Within the records below is a range that opens at the line with "trigonal zirconium tin" and closes at the line with "Calculated properties". Return that range word for word, both ends included, and only that range.

*** SOURCE INFORMATION Section Begins ***

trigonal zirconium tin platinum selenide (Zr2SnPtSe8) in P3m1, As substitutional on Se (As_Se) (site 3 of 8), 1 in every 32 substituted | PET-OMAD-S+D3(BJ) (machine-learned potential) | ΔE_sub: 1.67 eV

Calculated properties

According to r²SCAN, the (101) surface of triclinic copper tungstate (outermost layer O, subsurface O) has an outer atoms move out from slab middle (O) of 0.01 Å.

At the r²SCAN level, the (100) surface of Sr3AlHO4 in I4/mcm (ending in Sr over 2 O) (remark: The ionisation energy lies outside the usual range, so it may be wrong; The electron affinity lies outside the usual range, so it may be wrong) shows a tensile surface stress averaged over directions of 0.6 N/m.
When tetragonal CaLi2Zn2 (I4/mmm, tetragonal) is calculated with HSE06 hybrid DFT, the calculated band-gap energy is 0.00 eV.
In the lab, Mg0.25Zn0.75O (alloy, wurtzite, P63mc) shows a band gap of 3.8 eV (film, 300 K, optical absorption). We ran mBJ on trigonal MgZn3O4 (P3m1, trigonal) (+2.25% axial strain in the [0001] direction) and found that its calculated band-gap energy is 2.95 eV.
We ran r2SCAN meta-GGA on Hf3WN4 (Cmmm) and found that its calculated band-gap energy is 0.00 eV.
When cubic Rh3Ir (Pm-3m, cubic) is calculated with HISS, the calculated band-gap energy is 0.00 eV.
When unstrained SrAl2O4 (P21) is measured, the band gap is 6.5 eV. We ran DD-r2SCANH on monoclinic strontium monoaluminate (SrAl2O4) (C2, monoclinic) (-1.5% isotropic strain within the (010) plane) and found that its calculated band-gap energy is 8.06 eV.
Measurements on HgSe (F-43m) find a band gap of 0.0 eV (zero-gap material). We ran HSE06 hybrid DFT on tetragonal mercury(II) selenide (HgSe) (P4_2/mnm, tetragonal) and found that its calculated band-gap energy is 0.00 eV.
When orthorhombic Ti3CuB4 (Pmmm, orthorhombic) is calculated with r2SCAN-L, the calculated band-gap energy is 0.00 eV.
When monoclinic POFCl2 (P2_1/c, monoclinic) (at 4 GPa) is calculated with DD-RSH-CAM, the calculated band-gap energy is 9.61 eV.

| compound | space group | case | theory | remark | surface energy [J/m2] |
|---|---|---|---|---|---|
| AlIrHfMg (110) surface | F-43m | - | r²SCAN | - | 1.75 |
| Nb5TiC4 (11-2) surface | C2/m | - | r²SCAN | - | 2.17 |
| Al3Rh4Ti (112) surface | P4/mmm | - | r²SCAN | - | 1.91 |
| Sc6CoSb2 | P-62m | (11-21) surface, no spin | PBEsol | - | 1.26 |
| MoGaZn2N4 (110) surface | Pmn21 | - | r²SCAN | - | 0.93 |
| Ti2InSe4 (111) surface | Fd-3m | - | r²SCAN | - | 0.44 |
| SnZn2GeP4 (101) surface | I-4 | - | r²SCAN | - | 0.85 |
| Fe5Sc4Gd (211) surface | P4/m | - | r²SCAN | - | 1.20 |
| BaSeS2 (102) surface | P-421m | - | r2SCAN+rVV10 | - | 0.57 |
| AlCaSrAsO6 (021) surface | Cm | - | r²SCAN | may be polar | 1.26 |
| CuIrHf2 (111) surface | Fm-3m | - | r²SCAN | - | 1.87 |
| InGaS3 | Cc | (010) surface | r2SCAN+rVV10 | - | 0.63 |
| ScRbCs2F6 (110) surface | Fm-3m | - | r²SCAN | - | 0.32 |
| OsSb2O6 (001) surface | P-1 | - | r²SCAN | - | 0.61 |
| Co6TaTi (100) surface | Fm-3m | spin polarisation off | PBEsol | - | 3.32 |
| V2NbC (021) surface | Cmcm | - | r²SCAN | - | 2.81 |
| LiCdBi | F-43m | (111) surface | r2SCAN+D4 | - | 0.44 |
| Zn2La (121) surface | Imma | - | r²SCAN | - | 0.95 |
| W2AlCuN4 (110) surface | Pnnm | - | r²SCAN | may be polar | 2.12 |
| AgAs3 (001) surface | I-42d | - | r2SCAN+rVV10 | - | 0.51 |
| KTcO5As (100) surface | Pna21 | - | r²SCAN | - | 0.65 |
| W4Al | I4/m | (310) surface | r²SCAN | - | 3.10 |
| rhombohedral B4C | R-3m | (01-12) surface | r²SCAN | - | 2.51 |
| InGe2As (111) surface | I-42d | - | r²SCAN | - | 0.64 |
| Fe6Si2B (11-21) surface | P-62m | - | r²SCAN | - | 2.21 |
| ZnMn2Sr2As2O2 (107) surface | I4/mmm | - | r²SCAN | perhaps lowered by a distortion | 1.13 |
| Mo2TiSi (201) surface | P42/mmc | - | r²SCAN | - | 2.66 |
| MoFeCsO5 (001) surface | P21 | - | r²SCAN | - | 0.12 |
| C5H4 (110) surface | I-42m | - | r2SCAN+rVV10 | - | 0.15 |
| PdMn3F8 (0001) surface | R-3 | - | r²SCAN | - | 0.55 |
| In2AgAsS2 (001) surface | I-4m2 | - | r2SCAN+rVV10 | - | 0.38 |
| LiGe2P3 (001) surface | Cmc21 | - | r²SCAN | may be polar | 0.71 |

*** SOURCE INFORMATION Section Ends ***
*** SOURCE INFORMATION Section Begins ***

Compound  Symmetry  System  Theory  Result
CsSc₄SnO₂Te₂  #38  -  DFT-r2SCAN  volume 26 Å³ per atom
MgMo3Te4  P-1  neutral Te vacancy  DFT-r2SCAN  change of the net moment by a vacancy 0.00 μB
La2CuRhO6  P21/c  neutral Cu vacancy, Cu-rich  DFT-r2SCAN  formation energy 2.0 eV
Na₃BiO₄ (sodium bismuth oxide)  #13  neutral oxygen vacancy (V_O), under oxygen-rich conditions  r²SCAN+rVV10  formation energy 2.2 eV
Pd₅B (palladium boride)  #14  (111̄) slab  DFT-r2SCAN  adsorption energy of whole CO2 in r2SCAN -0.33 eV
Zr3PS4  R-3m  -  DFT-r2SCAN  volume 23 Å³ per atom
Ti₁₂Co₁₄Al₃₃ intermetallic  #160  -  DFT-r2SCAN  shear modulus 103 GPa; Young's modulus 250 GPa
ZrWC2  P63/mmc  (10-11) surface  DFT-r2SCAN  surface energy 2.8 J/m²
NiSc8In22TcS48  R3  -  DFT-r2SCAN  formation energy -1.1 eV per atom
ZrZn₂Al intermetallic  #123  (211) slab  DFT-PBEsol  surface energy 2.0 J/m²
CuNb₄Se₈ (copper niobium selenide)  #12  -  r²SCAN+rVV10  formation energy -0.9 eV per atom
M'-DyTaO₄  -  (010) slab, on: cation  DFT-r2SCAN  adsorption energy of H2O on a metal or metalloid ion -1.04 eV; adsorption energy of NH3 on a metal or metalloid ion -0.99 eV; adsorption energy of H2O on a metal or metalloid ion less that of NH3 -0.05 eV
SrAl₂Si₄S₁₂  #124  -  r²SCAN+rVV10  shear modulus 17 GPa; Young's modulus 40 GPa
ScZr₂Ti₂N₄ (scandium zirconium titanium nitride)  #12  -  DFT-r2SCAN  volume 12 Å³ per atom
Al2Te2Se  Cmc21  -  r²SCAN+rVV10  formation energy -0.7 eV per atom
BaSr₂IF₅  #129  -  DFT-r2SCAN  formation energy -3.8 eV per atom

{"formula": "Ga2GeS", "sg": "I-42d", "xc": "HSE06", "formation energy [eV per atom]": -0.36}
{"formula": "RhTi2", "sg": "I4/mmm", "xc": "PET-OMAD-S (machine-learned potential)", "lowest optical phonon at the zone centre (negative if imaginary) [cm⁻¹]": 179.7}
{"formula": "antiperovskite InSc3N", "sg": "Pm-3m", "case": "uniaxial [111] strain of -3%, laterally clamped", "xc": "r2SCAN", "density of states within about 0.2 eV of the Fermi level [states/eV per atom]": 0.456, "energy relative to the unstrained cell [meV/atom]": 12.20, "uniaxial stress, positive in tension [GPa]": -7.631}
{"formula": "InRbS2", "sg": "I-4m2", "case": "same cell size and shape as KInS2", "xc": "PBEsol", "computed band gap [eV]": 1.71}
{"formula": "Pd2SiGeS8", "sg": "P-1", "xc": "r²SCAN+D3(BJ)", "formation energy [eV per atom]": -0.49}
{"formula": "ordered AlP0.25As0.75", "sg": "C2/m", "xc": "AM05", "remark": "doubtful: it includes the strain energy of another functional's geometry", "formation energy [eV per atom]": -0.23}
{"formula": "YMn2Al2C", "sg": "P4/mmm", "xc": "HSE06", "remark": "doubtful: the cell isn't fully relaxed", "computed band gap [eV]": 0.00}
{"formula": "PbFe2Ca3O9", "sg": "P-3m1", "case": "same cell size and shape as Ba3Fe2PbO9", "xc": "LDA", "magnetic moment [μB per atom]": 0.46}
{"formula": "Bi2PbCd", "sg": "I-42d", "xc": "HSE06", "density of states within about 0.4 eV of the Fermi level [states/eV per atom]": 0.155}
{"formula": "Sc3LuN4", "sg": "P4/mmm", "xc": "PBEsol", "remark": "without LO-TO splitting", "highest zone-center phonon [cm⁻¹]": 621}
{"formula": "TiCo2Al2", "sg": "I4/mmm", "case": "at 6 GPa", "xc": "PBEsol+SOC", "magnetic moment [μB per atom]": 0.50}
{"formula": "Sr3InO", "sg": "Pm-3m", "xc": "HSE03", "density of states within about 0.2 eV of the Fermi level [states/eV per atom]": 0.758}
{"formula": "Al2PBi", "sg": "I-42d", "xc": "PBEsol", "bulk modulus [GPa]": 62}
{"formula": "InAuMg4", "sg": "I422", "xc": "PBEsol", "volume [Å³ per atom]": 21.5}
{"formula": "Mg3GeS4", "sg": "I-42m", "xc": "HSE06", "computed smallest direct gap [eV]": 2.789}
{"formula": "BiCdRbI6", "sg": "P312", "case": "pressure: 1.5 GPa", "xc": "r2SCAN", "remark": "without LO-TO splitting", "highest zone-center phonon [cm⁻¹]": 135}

*** SOURCE INFORMATION Section Ends ***
*** SOURCE INFORMATION Section Begins ***

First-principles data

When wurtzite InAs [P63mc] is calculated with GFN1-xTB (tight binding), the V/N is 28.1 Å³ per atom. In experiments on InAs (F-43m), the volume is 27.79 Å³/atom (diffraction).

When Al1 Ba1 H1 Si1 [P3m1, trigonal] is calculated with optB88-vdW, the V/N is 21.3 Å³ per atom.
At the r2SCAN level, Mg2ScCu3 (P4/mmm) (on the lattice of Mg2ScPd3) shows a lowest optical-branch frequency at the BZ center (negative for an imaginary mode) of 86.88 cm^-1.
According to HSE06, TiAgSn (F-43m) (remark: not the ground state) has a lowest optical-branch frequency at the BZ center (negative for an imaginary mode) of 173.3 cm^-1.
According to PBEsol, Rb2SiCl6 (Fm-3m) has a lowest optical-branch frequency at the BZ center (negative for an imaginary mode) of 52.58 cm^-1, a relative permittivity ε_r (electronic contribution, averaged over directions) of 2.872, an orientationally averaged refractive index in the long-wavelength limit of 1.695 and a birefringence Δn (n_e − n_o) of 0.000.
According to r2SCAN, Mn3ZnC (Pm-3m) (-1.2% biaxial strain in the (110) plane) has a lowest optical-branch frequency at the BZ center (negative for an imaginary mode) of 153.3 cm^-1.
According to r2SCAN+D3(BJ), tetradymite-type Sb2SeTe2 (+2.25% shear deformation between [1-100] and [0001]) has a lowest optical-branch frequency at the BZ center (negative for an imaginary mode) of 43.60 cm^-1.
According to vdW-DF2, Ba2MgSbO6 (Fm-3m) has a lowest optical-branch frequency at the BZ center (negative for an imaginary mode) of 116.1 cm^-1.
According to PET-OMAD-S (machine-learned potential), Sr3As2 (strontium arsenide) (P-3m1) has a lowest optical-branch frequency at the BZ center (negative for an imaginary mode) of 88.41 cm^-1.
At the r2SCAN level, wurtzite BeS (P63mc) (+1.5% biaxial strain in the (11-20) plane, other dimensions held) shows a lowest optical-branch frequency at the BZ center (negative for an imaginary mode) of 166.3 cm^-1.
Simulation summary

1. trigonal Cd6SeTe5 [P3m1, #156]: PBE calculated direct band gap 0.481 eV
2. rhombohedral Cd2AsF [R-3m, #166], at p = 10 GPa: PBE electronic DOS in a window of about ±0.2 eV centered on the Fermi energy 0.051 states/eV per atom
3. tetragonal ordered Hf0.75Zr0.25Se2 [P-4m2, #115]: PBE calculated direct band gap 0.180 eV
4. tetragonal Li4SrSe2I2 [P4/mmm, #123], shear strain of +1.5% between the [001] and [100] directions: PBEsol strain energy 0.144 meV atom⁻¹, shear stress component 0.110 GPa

*** SOURCE INFORMATION Section Ends ***

TASK RESPONSE:
trigonal zirconium tin platinum selenide (Zr2SnPtSe8) in P3m1, As substitutional on Se (As_Se) (site 3 of 8), 1 in every 32 substituted | PET-OMAD-S+D3(BJ) (machine-learned potential) | ΔE_sub: 1.67 eV

Calculated properties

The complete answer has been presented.